Shaping Collaborations with Algorithms: How Agency and Heterogeneity Criteria Influence Team Formation and Outcomes
Abstract
Across professional, scientific, entrepreneurial, and workplace collaboration platforms, algorithms increasingly shape how individuals find and connect with collaborators. These systems create tensions between user agency and organizational values: Should algorithms organize individuals directly in line with organizational goals, allow individuals to choose freely, or nudge choices toward those goals while preserving agency? This study examines how team formation algorithms that vary in user agency and incorporate organizational values--specifically, promoting teams with different expertise and backgrounds--influence collaborator selection, team composition, team processes, and team outcomes.
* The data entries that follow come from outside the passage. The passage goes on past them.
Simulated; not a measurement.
{"formula": "VOF3", "space_group": "P2_1/c", "property": "Seebeck coefficient against doping and temperature", "of": {"carriers": "holes"}, "method": {"name": "Boltzmann equation at a constant relaxation time, on r²SCAN's bands with spin–orbit coupling and without rVV10", "program": "The DFT code and BoltzTraP2 26.3.1", "known_error": "In our only tests with gaps over 1 eV in r²SCAN, on three oxides and TiCoSb, whose gaps reach 2.2 eV, it fell short of all 14 measured coefficients, typically by a third."}, "notes": ["BoltzTraP2 interpolated the bands from 48 k-points that symmetry leaves distinct, and misses further points near the edges by about 2 meV.", "Each mass is that of one parabolic band with as many holes and the same conductivity or Seebeck coefficient.", "The values without an axis are for grains of all orientations side by side. In so low a symmetry the axes are the conductivity's principal ones, which are found anew at each doping and temperature.", "While one sign of carrier conducts, the coefficient depends on how the relaxation time changes with energy, and not on its length. The second set of values has scattering in proportion to the density of states, which in doped crystals missed measurements by more, nearly always falling short, and sometimes had the wrong sign.", "Doping only moves the Fermi level in the static crystal's bands, which is crude at 10²¹ per cm³. Phonon drag and polarons are left out, and whether the crystal can be so doped or so heated isn't calculated.", "The remaining notes are on the crystal's structure and ground state.", "In our tests on thirteen oxides of pentavalent V, the gap in r²SCAN was from 13% narrower than the measured one to 30% wider, and more often wider."], "caution": "Some of these results are doubtful; see the notes after them.", "structure": {"cell": {"a": 5.483, "b": 4.991, "c": 9.255, "beta": 91.19}, "sites": [["V", "4e", 0.1746, 0.0836, 0.3758], ["O", "4e", 0.3029, 0.1664, 0.9406], ["F", "4e", 0.0478, 0.2066, 0.2102], ["F", "4e", 0.1537, 0.6365, 0.0458], ["F", "4e", 0.4105, 0.6105, 0.8146]], "relaxed_in": "r²SCAN+rVV10", "starting_structure": "a measured one from the Crystallography Open Database"}, "values": {"net_doping_per_cm3": [1e+18, 1e+19, 1e+20, 1e+21], "seebeck_coefficient_microvolt_per_K": {"300 K": [811, 613, 415, 216], "600 K": [869, 670, 472, 274], "900 K": [902, 704, 505, 307]}, "seebeck_coefficient_with_scattering_by_density_of_states_microvolt_per_K": {"300 K": [767, 569, 371, 180], "600 K": [855, 656, 458, 262], "900 K": [902, 703, 505, 308]}, "seebeck_coefficient_by_axis_microvolt_per_K": {"best conducting": {"300 K": [822, 624, 425, 226], "600 K": [873, 675, 476, 277], "900 K": [904, 706, 508, 309]}, "second": {"300 K": [800, 602, 404, 206], "600 K": [864, 666, 467, 269], "900 K": [897, 699, 501, 302]}, "third": {"300 K": [808, 610, 411, 213], "600 K": [867, 668, 470, 272], "900 K": [904, 706, 508, 310]}}, "conductivity_over_relaxation_time_1e18_per_ohm_m_s": {"300 K": [0.0015, 0.015, 0.15, 1.4], "600 K": [0.00082, 0.0082, 0.082, 0.78], "900 K": [0.00059, 0.0059, 0.059, 0.57]}, "conductivity_over_relaxation_time_by_axis_1e18_per_ohm_m_s": {"best conducting": {"300 K": [0.002, 0.02, 0.2, 1.8], "600 K": [0.0012, 0.012, 0.11, 1.1], "900 K": [0.00084, 0.0084, 0.084, 0.81]}, "second": {"300 K": [0.0016, 0.016, 0.16, 1.5], "600 K": [0.00085, 0.0085, 0.085, 0.81], "900 K": [0.0006, 0.006, 0.06, 0.58]}, "third": {"300 K": [0.00085, 0.0085, 0.084, 0.77], "600 K": [0.00046, 0.0046, 0.046, 0.43], "900 K": [0.00033, 0.0033, 0.033, 0.32]}}, "fermi_level_below_the_valence_band_top_eV": {"300 K": [-0.2, -0.14, -0.08, -0.01], "600 K": [-0.45, -0.33, -0.21, -0.09], "900 K": [-0.71, -0.53, -0.35, -0.17]}, "conductivity_mass_in_electron_masses": {"300 K": [19, 19, 19, 21], "600 K": [34, 34, 34, 36], "900 K": [48, 48, 48, 50]}, "seebeck_mass_in_electron_masses": {"300 K": [12, 12, 12, 11], "600 K": [9.1, 9.1, 9.1, 8.9], "900 K": [7.9, 7.9, 7.9, 7.7]}, "highest_power_factor_over_relaxation_time_1e10_W_per_m_K2_s": {"300 K": 6.4, "600 K": 5.8, "900 K": 5.4}, "doping_at_that_power_factor_per_cm3": {"300 K": 1e+21, "600 K": 1e+21, "900 K": 1e+21}, "seebeck_coefficient_at_that_power_factor_microvolt_per_K": {"300 K": 216, "600 K": 274, "900 K": 307}, "gap_of_these_bands_eV": 3.78}, "ground_state": {"method": "r²SCAN+rVV10", "program": "dft", "energy_above_hull_meV_per_atom": 0, "magnetic_order": "none"}, "notes_on_the_results": {"notes": ["The holes are so heavy that they may hop rather than move in bands, which the calculation assumes.", "The bands have a gap of 3.78 eV, against a gap of 3.79 eV without spin–orbit coupling.", "Within 0.3 eV of their top, the valence bands have maxima at the zone-boundary point k = (0.5, 0.5, 0) (one valley, shared by 2 bands), at the zone-boundary point k = (0.5, 0, 0) (one valley, 0.12 eV lower), at the zone-boundary point k = (0, 0.5, 0.5) (one valley, 0.14 eV lower), at the zone-boundary point k = (0.5, 0, 0) (one valley, 0.20 eV lower) and further off at other points. Here k is in the reciprocal axes of the conventional cell. Valleys with a barrier of under 15 meV between them count as one.", "The highest power factor is sought among the dopings of 10¹⁷ to 10²¹ per cm³ that give the coefficient the carriers' own sign, and leave the Fermi level within 0.5 eV of the gap. At 300, 600 and 900 K it is still rising at one of those limits."]}, "run_times": {"this_property": ["r²SCAN single point (20 atoms, 36 k-points): 10 s on 4 vCPUs (AMD EPYC).", "r²SCAN single point (20 atoms, 150 k-points): 8 s on 16 vCPUs (AMD EPYC).", "r²SCAN single point with band energies, 2 runs (20 atoms, 36 k-points): 7 s (bands at 46 k-points) and 9 s (bands at 93 k-points) on 16 vCPUs (AMD EPYC).", "r²SCAN+SOC single point with band energies, 2 runs (20 atoms, 36 k-points): 19 s (bands at 40 k-points) and 20 s (bands at 48 k-points) on 16 vCPUs (AMD EPYC).", "BoltzTraP2, band interpolation and Boltzmann transport (20 atoms, 22 bands, 48 irreducible k-points): 6 s on 4 vCPUs (Intel Xeon).", "BoltzTraP2, band interpolation and search for valleys (20 atoms, 22 bands, 48 irreducible k-points): 2 s on 4 vCPUs (Intel Xeon).", "Together these used 18 vCPU-minutes."]}}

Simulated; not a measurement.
{"formula": "LiSr2Fe2N3", "space_group": "C2/c", "property": "relaxed structure and formation energy", "method": {"name": "r²SCAN", "program": "dft", "known_error": "On compounds other than oxides and halides in our tests, it missed measured formation enthalpies by 0.06 eV per atom and volumes by 1.6% on average. Its competing phases and elements may have used any of our builds. Put on one zero, their energies agreed within 0.13 meV per atom in nine of ten, but about one magnetic run in fifty ended in another state."}, "notes": ["A learned potential took the relaxation's first steps, and DFT finished it. No distortion of lower symmetry was looked for, except any that an order of spins or orbitals brings, so the crystal may be unstable against one.", "The hull is built from a list of measured and predicted phases of these elements, in the same method. Most of those were relaxed by a learned potential and then loosely by DFT, which in a few left the potential's cell as it was.", "In our tests the cohesive energies of 22 transition metals missed by 0.4 eV per atom on average, and a compound carries its elements' errors in proportion.", "A label such as N1 counts that element's sites, in the structure's order.", "Our list of phases has no other structure of this formula, so none was compared.", "r²SCAN can choose the wrong magnetic order, or give one to a crystal that really has none."], "caution": "Some of these results are doubtful; see the notes after them.", "values": {"formation_energy_eV_per_atom": -0.705, "energy_above_hull_meV_per_atom": 0, "cohesive_energy_eV_per_atom": 4.31, "band_gap_eV": 0.68, "gap_is_direct": false, "least_direct_gap_eV": 0.84, "density_g_per_cm3": 4.56, "volume_Å3_per_atom": 15.28, "magnetic_order": "antiferromagnetic", "kind_of_order_is_decided_in_this_method": true, "net_moment_μB_per_formula_unit": 0.0, "dimensions_of_bonding": 3, "is_polar": false, "nearest_neighbours_Å": {"Fe–N": 1.86, "Li–N": 1.98, "Sr–N": 2.57}, "neighbours": {"Li": "2 N at 1.98 Å (149° apart)", "Sr": "5 N at 2.57 to 2.76 Å", "Fe": "3 N (1 at 1.86, 1 at 1.89 and 1 at 1.92 Å), 2 Fe at 2.41 and 2.61 Å and 1 Li at 2.55 Å", "N1": "2 Fe at 1.86 Å (89° apart) and 4 Sr (2 at 2.66 and 2 at 2.76 Å)", "N2": "2 Fe at 1.89 and 1.92 Å, 1 Li at 1.98 Å and 3 Sr (1 at 2.57, 1 at 2.71 and 1 at 2.73 Å)"}, "shortest_distances_of_other_pairs_Å": {"Li–Sr": 3.18, "Sr–Fe": 3.19, "Sr–Sr": 3.61}, "lowest_mixture_of_other_formulas": [{"formula": "Sr3FeN3", "space_group": "P6_3/m", "share_of_atoms": 0.438, "formation_energy_eV_per_atom": -0.805, "structure_is_from": "the Materials Project"}, {"formula": "Li3FeN2", "space_group": "Ibam", "share_of_atoms": 0.25, "formation_energy_eV_per_atom": -0.563, "structure_is_from": "the Materials Project"}, {"formula": "Sr3Fe3N5", "space_group": "P-1", "share_of_atoms": 0.229, "formation_energy_eV_per_atom": -0.65, "structure_is_from": "the Materials Project"}, {"formula": "Fe", "share_of_atoms": 0.083}], "energy_above_that_mixture_meV_per_atom": -63}, "structure": {"cell": {"a": 6.56, "b": 11.387, "c": 6.558, "beta": 93.45}, "sites": [["Li", "4e", 0, 0.1855, 0.25], ["Sr", "8f", 0.2452, 0.0664, 0.901], ["Fe", "8f", 0.1305, 0.2956, 0.6076], ["N", "4e", 0, 0.5878, 0.25], ["N", "8f", 0.1375, 0.1389, 0.5152]], "relaxed_in": "r²SCAN", "before_relaxation": {"source": "a calculated one from the Materials Project", "space_group": "C2/c", "cell": {"a": 6.539, "b": 11.257, "c": 6.551, "beta": 92.19}, "sites": [["Li", "4e", 0, 0.1928, 0.25], ["Sr", "8f", 0.2477, 0.0704, 0.9007], ["Fe", "8f", 0.1321, 0.2965, 0.6031], ["N", "4e", 0, 0.5896, 0.25], ["N", "8f", 0.1405, 0.1404, 0.5159]]}}, "notes_on_the_results": {"notes": ["Through its 5 N, Sr shares edges with 5 Sr and 1 Fe, and corners with 2 Sr (Sr–N–Sr 97 to 170°) and 8 Fe. Through its 3 N, Fe shares edges with 1 Sr and 1 Fe, and corners with 8 Sr and 1 Fe (Fe–N–Fe 89°). That count leaves out Li.", "The formation energy is relative to bcc Li, fcc Sr (ferromagnetic in r²SCAN, unlike the real metal; the moments lower that metal by about 8 meV per Sr atom), ferromagnetic bcc Fe and N₂ molecules.", "The relaxed crystal is itself among the listed phases, one from the Materials Project, and the Materials Project or the COD lists a sample in its space group.", "The band gap is indirect, from Γ to a point near k = (0.27, 1, −0.48). The least direct gap lies at a point near k = (0.45, 0.05, −0.44). Here k is in the reciprocal axes of the conventional cell.", "Without a U, the gap in r²SCAN of a compound with moments on an open d shell can be several times too narrow."]}, "run_times": {"relaxation_and_ground_state": ["r²SCAN single point, 3 runs (16 atoms): from 14 s to 18 s (both of those: 36 k-points, spin-polarised) on 4 vCPUs (AMD EPYC), summing to 47 s.", "r²SCAN single point, 30 runs (spin-polarised): from 10 s (16 atoms, 128 k-points, light settings) to 28 s (32 atoms, 90 k-points) on 16 vCPUs (AMD EPYC), summing to 9.3 min.", "r²SCAN relaxation, 5 runs (spin-polarised): from 25 s (16 atoms, 180 k-points, 6 steps) to 63 s (32 atoms, 60 k-points, 6 steps) on 16 vCPUs (AMD EPYC), summing to 3.2 min.", "r²SCAN single point (16 atoms, 36 k-points, spin-polarised): 8 s on 4 vCPUs (AMD EPYC 9R45).", "r²SCAN relaxation (16 atoms, 180 k-points, spin-polarised, 7 steps): 4.4 min on 4 vCPUs (AMD EPYC 7R43).", "r²SCAN single point with band energies, 3 runs (16 atoms, 180 k-points, spin-polarised): from 23 s (bands at 25 k-points) to 57 s (bands at 146 k-points) on 16 vCPUs (AMD EPYC), summing to 1.8 min.", "Together these used 4.2 vCPU-hours."]}}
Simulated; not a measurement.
{"formula": "Ba3Ti2O7", "space_group": "Fmm2", "property": "point defect", "of": {"defect": "interstitial H"}, "method": {"name": "r²SCAN supercell at one k-point, searched from several starting structures in PBEsol, corrected for its size, and set against HSE06's band edges", "program": "VASP 6.6.1, with our DFT code for the band edges and the permittivity, and pydefect 0.10.1 for the correction", "known_error": "Hydrogen's levels were 0.07 eV from measured ones on average in eight semiconductors, though in wide gaps it came out deep where a shallow state is also seen; formation energies were 0.5 eV off for Schottky and Frenkel pairs, nearly all in halides, and a like calculation of neutral oxygen vacancies was 0.8 eV off."}, "notes": ["Charges from +1 to −1 were calculated, in a supercell of 108 atoms whose images lie 12.1 Å apart. There, at one mean-value k-point, away from Γ, VASP relaxed eleven defect structures with PBEsol, and then, with r²SCAN, the best at each charge that the defect held. A relaxation stops, often at its first step in the second functional, once it is predicted to gain under 4 meV more in the first or 8 meV in the second, and that gain is counted. One that runs out of steps may have up to 50 meV left. The size correction (after Kumagai and Oba) uses a static permittivity of 27 to 50 by axis.", "Only its likeliest places were calculated, so a lower one may have been missed. Only the nearest neighbours are listed, so longer bonds may be left out. In such a compound of Ti, HSE06's gap may be too wide as well as too narrow, and the levels' depths err with it. The edges' error also passes into the formation energies of charged states, and of those with a shallow or localised carrier.", "The remaining notes are on the crystal's structure and ground state.", "The gap in r²SCAN is typically 20 to 30% too narrow, by our tests."], "values": {"host_band_gap_eV": 3.87, "stable_charges": [1, -1], "transition_levels": [{"charges": "+1/-1", "above_valence_band_eV": 3.28, "below_conduction_band_eV": 0.59}], "formation_energy_with_fermi_level_at_valence_band_top_eV": {"+1": -1.58, "-1": 4.98}, "formation_energy_with_fermi_level_in_mid_gap_eV": 0.35, "growth_for_these_energies": {"favours_the_defect": "most", "chemical_potentials_from_elements_at_0_K_eV": {"H": -0.71}, "in_equilibrium_with": ["H₂ gas at 1000 K and 1 bar"]}}, "structure": {"cell": {"a": 5.697, "b": 21.234, "c": 5.714}, "sites": [["Ba", "4a", 0, 0, 0], ["Ba", "8c", 0, 0.1835, 0.0014], ["Ti", "8c", 0, 0.095, 0.4882], ["O", "4a", 0, 0, 0.5147], ["O", "8c", 0, 0.1861, 0.5142], ["O", "16e", 0.245, 0.0945, 0.2659]], "relaxed_in": "r²SCAN", "starting_structure": "a calculated one from the Materials Project"}, "ground_state": {"method": "r²SCAN", "program": "our DFT code", "energy_above_hull_meV_per_atom": 5, "magnetic_order": "none"}, "notes_on_the_results": {"notes": ["Aligned by the mean electrostatic potential, HSE06's valence-band top lies 0.72 eV below r²SCAN's, and its conduction-band bottom 0.43 eV above r²SCAN's, whose gap is 2.72 eV with the supercell's settings. Unless it is said below, a deep level stays put while those edges move, so its depth changes by that edge's shift.", "The level (+1/−1) takes more than one electron at once (negative U), and there the charge 0 lies 0.32 eV higher with its electron self-trapped (and its self-interaction taken out).", "At a charge of +1, it has 1 O at 0.95 Å. At a charge of −1, it has 4 Ba at 2.40 to 2.43 Å and 4 O at 2.58 to 2.62 Å.", "The following capture's numbers are only for information, and aren't settled, since one of its two states is never stable. At a charge of 0 the defect can capture a hole from the valence-band top, which frees 3.60 eV. The atoms then move, by 2.1 amu^½ Å in mass-weighted distance, and give 0.66 eV to phonons, so the emission peaks at 2.94 eV. Of that relaxation, 0.25 eV is the correction for the cell's size, mostly for the ions' polarisation beyond it. The motion and its forces are only those within the cell. By the forces that set off that motion, the phonons' mean energy is 64 meV, and so the Huang–Rhys factor is 10. That makes the band 0.48 eV wide at half its height in the cold, and 0.52 eV at 300 K. The two states' parabolas cross 3.3 eV up, which is the classical barrier to capture without light. Any error in HSE06's gap passes into these energies. This capture is at the level (+1/0), 3.60 eV above the valence-band top and 0.27 eV below the conduction-band bottom. That isn't among the levels above, since the state at a charge of 0 misses being stable by 0.32 eV where it comes nearest. In that state the electron traps itself. 31% of its orbital is on one Ti, with 40% in all on four more Ti nearby. The first Ti's 6 bonds to O, of 1.85 to 2.18 Å, change by between −0.09 and +0.17 Å.", "With the Fermi level at the valence-band top, the formation energy is 2.02 eV at a charge of 0. By these runs that charge is never stable.", "H₂ is taken as no richer than at 1000 K and 1 bar, and all else is at 0 K. Steam and hydrogen's other gaseous compounds are counted only as solids at 0 K, so in a crystal that hydrogen reduces easily the true formation energy is higher. With the Fermi level less than 1.58 eV above the valence-band top its energy is below zero, so it would form until it had pushed the Fermi level back."]}, "run_times": {"this_property": ["Our DFT code, r²SCAN single point (12 atoms, 64 k-points): 15 s on 4 vCPUs (Intel Xeon Platinum 8375C).", "Our DFT code, HSE06 single point with band energies (12 atoms, 64 k-points, bands at 2 k-points): 19 min on 16 vCPUs (AMD EPYC).", "Our DFT code, r²SCAN single point with band energies (12 atoms, 135 k-points, bands at 4 k-points): 16 s on 4 vCPUs (AMD EPYC).", "Our DFT code, r²SCAN DFPT Γ-point phonons, permittivity and Born charges with their ground state (12 atoms, 96 k-points, further k-points of its own for the field's response): 36 s on 16 vCPUs (AMD EPYC).", "pydefect, finite-size charge corrections, 15 runs: 2 to 4 s each on 4 vCPUs (AMD EPYC), summing to 39 s.", "Its runs, timed or not, include those on the perfect crystal, and any on an element, but not those behind its hull of competing phases."]}}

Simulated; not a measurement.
{"formula": "Cu2CdMnS4", "space_group": "I-42m", "property": "relaxed structure and formation energy", "method": {"name": "r²SCAN", "program": "dft", "known_error": "On magnetic metals in our tests, it missed measured formation enthalpies by 0.08 eV per atom and volumes by 2% on average. Its competing phases and elements may have used any of our builds. Put on one zero, their energies agreed within 0.13 meV per atom in nine of ten, but about one magnetic run in fifty ended in another state."}, "notes": ["A learned potential took the relaxation's first steps, and DFT finished it. No distortion of lower symmetry was looked for, except any that an order of spins or orbitals brings, so the crystal may be unstable against one.", "The hull is built from a list of measured and predicted phases of these elements, in the same method. Most of those were relaxed by a learned potential and then loosely by DFT, which in a few left the potential's cell as it was.", "In our tests the cohesive energies of 22 transition metals missed by 0.4 eV per atom on average, and a compound carries its elements' errors in proportion.", "The states at the Fermi level are averaged over about 0.1 eV.", "Our list of phases has no other structure of this formula, so none was compared.", "Without a U, r²SCAN can turn an insulating sulfide or selenide with moments into a metal, as r²SCAN did GaV₄S₈ in our tests, though most such metals had no gap in HSE06 either.", "r²SCAN can give a metal moments that are too large, or that the real one lacks, and can choose the wrong order."], "caution": "Some of these results are doubtful; see the notes after them.", "structure": {"cell": {"a": 5.445, "c": 10.659}, "sites": [["Cu", "4d", 0, 0.5, 0.25], ["Cd", "2a", 0, 0, 0], ["Mn", "2b", 0, 0, 0.5], ["S", "8i", 0.2304, 0.2304, 0.3634]], "relaxed_in": "r²SCAN", "before_relaxation": {"source": "a calculated one from the Alexandria database", "space_group": "I-42m", "cell": {"a": 5.446, "c": 10.71}, "sites": [["Cu", "4d", 0, 0.5, 0.25], ["Cd", "2a", 0, 0, 0], ["Mn", "2b", 0, 0, 0.5], ["S", "8i", 0.2247, 0.2247, 0.3652]]}}, "values": {"formation_energy_eV_per_atom": -0.592, "energy_above_hull_meV_per_atom": 38, "cohesive_energy_eV_per_atom": 3.58, "band_gap_eV": 0.0, "states_at_fermi_level_per_eV_per_atom": 0.36, "unenhanced_sommerfeld_coefficient_mJ_per_K2_per_mol_of_atoms": 0.85, "density_g_per_cm3": 4.44, "volume_Å3_per_atom": 19.75, "magnetic_order": "ferrimagnetic", "kind_of_order_is_decided_in_this_method": true, "net_moment_μB_per_formula_unit": 3.0, "dimensions_of_bonding": 3, "is_polar": false, "nearest_neighbours_Å": {"Cu–S": 2.28, "Mn–S": 2.3, "Cd–S": 2.54}, "neighbours": {"Cu": "4 S at 2.28 Å [CuS₄ tetrahedron, angles 106 to 116°]", "Cd": "4 S at 2.54 Å [CdS₄ tetrahedron]", "Mn": "4 S at 2.30 Å [MnS₄ tetrahedron, angles 101 to 114°]", "S": "2 Cu at 2.28 Å, 1 Mn at 2.30 Å and 1 Cd at 2.54 Å"}, "shortest_distances_of_other_pairs_Å": {"Cu–Cd": 3.81, "Cu–Mn": 3.81, "Cu–Cu": 3.85, "Cd–Mn": 3.85}, "lowest_mixture_of_other_formulas": [{"formula": "CuMn2S4", "space_group": "Fd-3m", "share_of_atoms": 0.438, "formation_energy_eV_per_atom": -0.788, "structure_is_by_analogy": true}, {"formula": "Cu3S2", "space_group": "P-42_1m", "share_of_atoms": 0.312, "formation_energy_eV_per_atom": -0.267, "structure_is_by_analogy": true}, {"formula": "CdS", "space_group": "P6_3mc", "share_of_atoms": 0.25, "formation_energy_eV_per_atom": -0.81, "structure_is_from": "the Materials Project"}], "energy_above_that_mixture_meV_per_atom": 38}, "notes_on_the_results": {"notes": ["Through its 4 S, Cu shares corners with 4 Cu (Cu–S–Cu 115°), 4 Cd and 4 Mn. Through its 4 S, Cd shares corners with 8 Cu and 4 Mn. Through its 4 S, Mn shares corners with 8 Cu and 4 Cd.", "The formation energy is relative to fcc Cu, hcp Cd, antiferromagnetic δ-Mn (lower in r²SCAN than its usual form) and orthorhombic S₈.", "The Mn ions lie on a symmetry axis and, by a rough count from the net moment, may have their d level partly filled. Uniform strains that split it led to no clearly lower state, but no run started from a Jahn–Teller distortion that alternates from ion to ion. So r²SCAN could have missed a gap that needs such a distortion, or an order of the orbitals or charges."]}, "run_times": {"relaxation_and_ground_state": ["The learned potential PET-OMat, first guess at the structure, which DFT may not use (8 atoms): 6 s on 4 vCPUs (AMD EPYC).", "r²SCAN single point, 10 runs (spin-polarised): from 6 s (8 atoms, 75 k-points, light settings) to 65 s (16 atoms, 100 k-points, light settings) on 4 vCPUs (Intel Xeon), summing to 3.8 min.", "r²SCAN single point, 4 runs (spin-polarised): from 19 s (16 atoms, 128 k-points, light settings) to 83 s (32 atoms, 128 k-points, light settings) on 16 vCPUs (Intel Xeon), summing to 2.7 min.", "r²SCAN relaxation, 3 runs (spin-polarised): from 10 s (8 atoms, 245 k-points, 5 steps) to 59 s (16 atoms, 128 k-points, 6 steps) on 16 vCPUs (Intel Xeon), summing to 86 s.", "r²SCAN single point with band energies (8 atoms, 600 k-points, bands at 153 k-points, spin-polarised): 18 s on 16 vCPUs (Intel Xeon).", "r²SCAN single point with band energies (8 atoms, 600 k-points, bands at 10 k-points, spin-polarised): 27 s on 4 vCPUs (Intel Xeon).", "Together these used 88 vCPU-minutes."]}}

We conducted a 2 x 2 between-subjects laboratory experiment using a team-formation recommendation system, manipulating user agency (assignment vs. choice) and heterogeneity criteria (included vs. not included). Across four conditions, 332 participants either selected collaborators through the system or were assigned to teams by the system, and then worked as members of 83 teams. Results show that modest differences in algorithm design can systematically reshape team composition and collaboration decisions, often without users fully perceiving the system's influence. While allowing user agency reinforced homophily, nudging by reordering recommendations based on heterogeneity criteria increased the selection of different collaborators and produced teams that performed better than those formed through unconstrained choice. Nevertheless, nudging operated without users' awareness, raising questions about transparency and autonomy. Our findings demonstrate that algorithms embedded in collaboration platforms constitute a distinct mode of algorithmic governance, where resolving tensions between user agency and organizational values raises questions about transparency, access, and control over collaboration.